Introduction
In this blog post, we'll delve into a problem that involves translating numeric digits into their corresponding letter combinations, much like the letters associated with the buttons on a telephone keypad. We'll examine both a naive approach and an optimized solution to generate all possible letter combinations for a given input.
Problem Statement
Given a string containing digits from 2 to 9 inclusive, we are tasked with returning all possible letter combinations that these numbers could represent. Each digit maps to a set of letters, similar to the arrangement on telephone buttons. For instance, the digit '2' corresponds to 'abc', '3' to 'def', and so forth. The goal is to generate all combinations of these letters for a given input string of digits.
Example 1
Input: "23"
Output: ["ad","ae","af","bd","be","bf","cd","ce","cf"]
Example 2
Input: ""
Output: []
Example 3
Input: "2"
Output: ["a","b","c"]
Naive Approach
One straightforward approach to solving this problem is to use recursive backtracking. The idea is to explore all possible combinations by considering each digit and its associated letters. We'll build the combinations recursively, and if a combination is valid (i.e., of the same length as the input digits), we add it to the result.
Naive Approach Code
cpp
#include <vector>
#include <string>
class Solution {
public:
vector<string> letterCombinations(string digits) {
vector<string> result;
if (digits.empty()) {
return result;
}
vector<string> phoneMap = {"", "", "abc", "def", "ghi", "jkl", "mno", "pqrs", "tuv", "wxyz"};
string currentCombination;
backtrack(digits, 0, phoneMap, currentCombination, result);
return result;
}
private:
void backtrack(const string& digits, int index, const vector<string>& phoneMap, string& currentCombination, vector<string>& result) {
if (index == digits.size()) {
result.push_back(currentCombination);
return;
}
string letters = phoneMap[digits[index] - '0'];
for (char letter : letters) {
currentCombination.push_back(letter);
backtrack(digits, index + 1, phoneMap, currentCombination, result);
currentCombination.pop_back();
}
}
};
Naive Approach Explanation
1. The `letterCombinations` function initializes the result vector and checks if the input string `digits` is empty. If it is, an empty result vector is returned.

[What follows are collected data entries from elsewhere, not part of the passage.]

First-principles data

trigonal BiPd₂Te₃ in P-3m1 / r2SCAN+rVV10 / ρ 8.87 g/cm3 / decomposition energy (negative if stable) 22 meV per atom / atomization energy per atom 3.49 eV atom⁻¹ / DOS at EF 0.51 per eV per atom
monoclinic Mg₂N₃Ta in C2/c / r2SCAN / calculated smallest direct band-gap energy Eg,dir 2.74 eV
rhombohedral Co₂NbPd in R-3m / r2SCAN / volume 13.2 Å^3/atom
orthorhombic Co₂Th₃Tl₂ in Cmmm / r2SCAN / G 30 GPa / Young's modulus E 81 GPa
orthorhombic BaIn₂Pt in Cmcm, (112) slab / r2SCAN / work function φ 3.24 eV
trigonal BiIn₂Se in P-3m1 / r2SCAN+rVV10 / volume 33.7 Å^3/atom
Cs2CuMnCl6 in C2/m / r2SCAN / incompressibility 16 GPa
orthorhombic perovskite CaO₃Ru / r2SCAN / maximum local moment m_max 1.14 Bohr magnetons / saturation magnetic polarisation Js 0.41 T / magnitude of the spin polarization at the Fermi level 100 % / min(E_non-FM) − EFM 35 meV per magnetic atom
As2O3 in P21 / diffusion Monte Carlo on cohesion (with LDA's fixed nodes, against r2SCAN+rVV10) / cohesive energy correction ΔE_coh from diffusion quantum Monte Carlo -0.09 eV atom⁻¹
double perovskite Ba2YSbO6 in Fm-3m / r2SCAN / G 86 GPa / Young's modulus E 216 GPa
cubic Ga₂Gd₃Ni₆ in Im-3m / r2SCAN (remark: the magnetic order is undecided) / maximum local moment m_max 7.09 Bohr magnetons / saturation magnetic polarisation Js 1.49 T / magnitude of the spin polarization at the Fermi level 17 % / min(E_non-FM) − EFM 3 meV per magnetic atom
zinc blende BeTe / diffusion Monte Carlo on cohesion (with LDA's fixed nodes, against r2SCAN) / cohesive energy correction ΔE_coh from diffusion quantum Monte Carlo -0.10 eV atom⁻¹
LiV(PO4)F in P-1 / r2SCAN+U+rVV10 (remark: the magnetic order is undecided) / maximum local moment m_max 1.55 Bohr magnetons / saturation magnetic polarisation Js 0.27 T / min(E_non-FM) − EFM 0.0 meV per magnetic atom
orthorhombic B₄Mn₂Mo in Immm, (015) slab / r2SCAN / work function φ 4.55 eV
LiCuTe in F-43m / r2SCAN / formation energy from the elements -0.56 eV atom⁻¹
CaZn2N2 in P-3m1 / r2SCAN / G 90 GPa / Young's modulus E 221 GPa
hexagonal HfMn₂ in P6₃/mmc / r2SCAN / incompressibility 93 GPa
BeFeTe2 in P-4m2 / r2SCAN+rVV10 / maximum local moment m_max 3.22 Bohr magnetons / saturation magnetic polarisation Js 0.00 T / min(E_non-FM) − EFM -298 meV per magnetic atom
ilmenite-type MnSnO3 in R-3 / r2SCAN+U / volume 12.1 Å^3/atom [measured: volume 12.02 Å³/atom (diffraction)]
monoclinic S₇Y₅ in C2/m / r2SCAN / incompressibility 82 GPa
DyFe5Al7 in Imm2 / r2SCAN / formation energy from the elements -0.36 eV atom⁻¹
rhombohedral O₃Sc₂ in R-3c / r2SCAN / ρ 3.92 g/cm3 / decomposition energy (negative if stable) 37 meV per atom / atomization energy per atom 7.14 eV atom⁻¹ [measured: O3Sc2 (Ia-3): cohesive energy 7.03 eV per atom (with the zero-point motion left in, extrapolated to 0 K, from enthalpies of formation and atomisation); O3Sc2 (cubic, Ia-3): density 3.864 g/cm³ (298 K)]
trigonal CTaV in P3m1 / r2SCAN / formation energy from the elements -0.58 eV atom⁻¹
rhombohedral AsGaSZn in R3m / r2SCAN / incompressibility 74 GPa
monoclinic AsCu₃S₂Se₂ in C2 / r2SCAN / G 30 GPa / Young's modulus E 80 GPa
K2ZnSiTe4 in I-42m / HSE06, with r2SCAN's spin-orbit correction / calculated bandgap of the PV cell absorber 1.53 eV
HfFe4As2 in P42/mnm, (110) surface / r2SCAN / surface energy γ 1.26 J/m²
Al2SeS2 in Cc / derived from diffusion Monte Carlo on cohesion (with LDA's fixed nodes) and from the RPA on formation and cohesion (on r2SCAN's orbitals) / cohesive energy missed by the RPA 0.20 eV atom⁻¹
orthorhombic AuGa in Pnma / r2SCAN / formation energy from the elements -0.22 eV atom⁻¹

2. The `phoneMap` vector is used to map each digit to its corresponding letters.
3. The `backtrack` function is a recursive helper function. It takes the current index, the phone map, the current combination being built, and the result vector.
4. In the `backtrack` function, the base case checks if the current combination is of the same length as the input digits. If it is, the current combination is added to the result vector.
5. The function then retrieves the letters corresponding to the current digit and iterates over them. For each letter, it appends it to the current combination, makes a recursive call to explore further possibilities, and then unchooses the letter (backtracks) to try the next one.
6. Finally, the `letterCombinations` function returns the result vector containing all possible letter combinations.
Optimized Approach
While the naive approach works, it can be optimized by using a queue-based approach. This involves iteratively building combinations by dequeuing and appending letters to the existing combinations in the queue.
Optimized Approach Code
cpp
#include <vector>
#include <string>
#include <queue>
class Solution {
public:
vector<string> letterCombinations(string digits) {
vector<string> result;
if (digits.empty()) {
return result;
}
vector<string> phoneMap = {"", "", "abc", "def", "ghi", "jkl", "mno", "pqrs", "tuv", "wxyz"};
queue<string> combinations;
combinations.push("");
for (char digit : digits) {
int size = combinations.size();
for (int i = 0; i < size; ++i) {
string currentCombination = combinations.front();
combinations.pop();
for (char letter : phoneMap[digit - '0']) {
combinations.push(currentCombination + letter);
}
}
}
while (!combinations.empty()) {
result.push_back(combinations.front());
combinations.pop();
}
return result;
}
};
Optimized Approach Explanation
1. The `letterCombinations` function initializes the result vector and checks if the input string `digits` is empty. If it is, an empty result vector is returned.
2. The `phoneMap` vector is used to map each digit to its corresponding letters.
3. A queue, `combinations`, is initialized with an empty string as the starting point.
4. Iterate over each digit in the input string. For each digit, dequeue the current combination from the front of the queue and enqueue new combinations by appending each letter corresponding to the digit.
5. Repeat this process for all digits, and the queue will contain all possible combinations.
6. Transfer the combinations from the queue to the result vector.
Conclusion
In this blog post, we explored a problem that involves generating all possible letter combinations for a given string of digits. We discussed both a naive backtracking approach and an optimized queue-based approach, providing code implementations and explanations for each. The optimized approach is more efficient and avoids the overhead of recursive calls. Depending on the specific requirements and constraints, either approach can be used to solve the problem effectively.